Date: Fri 24-Jan-1997
Date: Fri 24-Jan-1997
Publication: Bee
Author: KIMH
Quick Words:
Swim-Workout-Column
Full Text:
Swim Workout Column - Kim Harmon
Long is the way, and hard, and out of hell leads up to light.
B Y K IM J. H ARMON
I don't know where the idea came from. Probably the same hellish place where
all my ideas come from. But for some reason I figured that doing a workout
with the Newtown High School swim team - a light 3,000-yard workout - would be
a good idea.
It was.
And it wasn't.
It was because the reasoning itself was sound. No one quite understands what a
swimmer has to do to prepare himself or herself for the rigors of a long
season and lots of people have misguided opinions that swimmers have it easier
than other athletes.
And it wasn't . . . well, because it hurt.
It hurt bad. Man, I was sore all over.
And I didn't even finish the practice! Though, for a 35-year-old guy who is
about 12 pounds overweight and who only exercises when he is trying to twist
the top off the salsa jar, I think I did okay if you consider that I'm, at
this point, not taking the long nap at the bottom of the Otto Heise pool.
I don't know what the line might have been on this epic battle between me and
the pool, me and the rigors of the 3,000-yard workout, and I'm not sure how
far I was expected to make it. But, like the great sportscaster Warner Wolf
might say, if you bet on 600 yards . . . YOU LOST!

────────────────

### TASKS TO CARRY OUT
A – According to the swim workout column, how many yards long was the workout with the Newtown High School swim team?
B – Explain why the writer of the swim workout column says that doing the workout was a good idea and also that it was not.

────────────────

Simulation summary

HSE06 predicts that spinel CdIn2O4 [Fd-3m] has a computed Eg of 2.53 eV.
In the lab, SrGa2O4 (P21/c) shows a volume of 14.42 Å³/atom (diffraction). HSE06 gives strontium gallate [Ama2, no. 40] a cell volume per atom of 14.8 A^3/atom.
r²SCAN gives AlTi4N3 [P6_3/mmc, no. 194] (species: O2) a −ΔE_rxn for O2 uptake of 10.14 eV per molecule and a first-step O2 uptake by mass of 11.7 %.
r²SCAN gives the (101) surface plane of L10 CuAu (remark: on (101), next to Au and Cu) a final-state energy for NH3 dissociation onto adjacent sites (r2SCAN) of 0.72 eV.
r²SCAN gives Ag8CuHg4Ge3O16 [P1, no. 1] (remark: the magnetic order is undecided) a magnetization M of 0.03 Bohr magnetons per atom.
r2SCAN+rVV10 predicts that ordered Mg0.5Hg0.25Cd0.25Se [I-42m, no. 121] has a computed smallest valence-to-conduction band separation at the same k-point of 1.50 eV.
a learned potential, on slabs that it relaxed and DFT didn't gives AgAsS [Pnma] an average surface energy of the equilibrium crystal shape from slabs relaxed with a machine-learned potential rather than DFT of 0.49 J m⁻², a surface area share of the dominant form in the equilibrium morphology (slabs relaxed by ML potential, not DFT) of 29 %, a Wulff shape flatness (MLIP-relaxed slabs, no DFT relaxation) of 1.15, a Wulff shape elongation (MLIP-relaxed slabs, no DFT relaxation) of 1.13 and a sphericity Ψ of the Wulff construction from slabs optimized with a machine-learned interatomic potential and not with DFT of 0.94.
r²SCAN gives Mn2B3 [Cmcm, no. 63] (non-spin-polarized) a bulk modulus K of 314 GPa.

────────────────

### ACTIVITY ANSWERS
A – 3,000 yards

B – It was a good idea because the reasoning was sound: no one quite understands what a swimmer has to do to prepare for the rigors of a long season, and lots of people have the misguided opinion that swimmers have it easier than other athletes. It was not a good idea because it hurt, leaving the writer sore all over.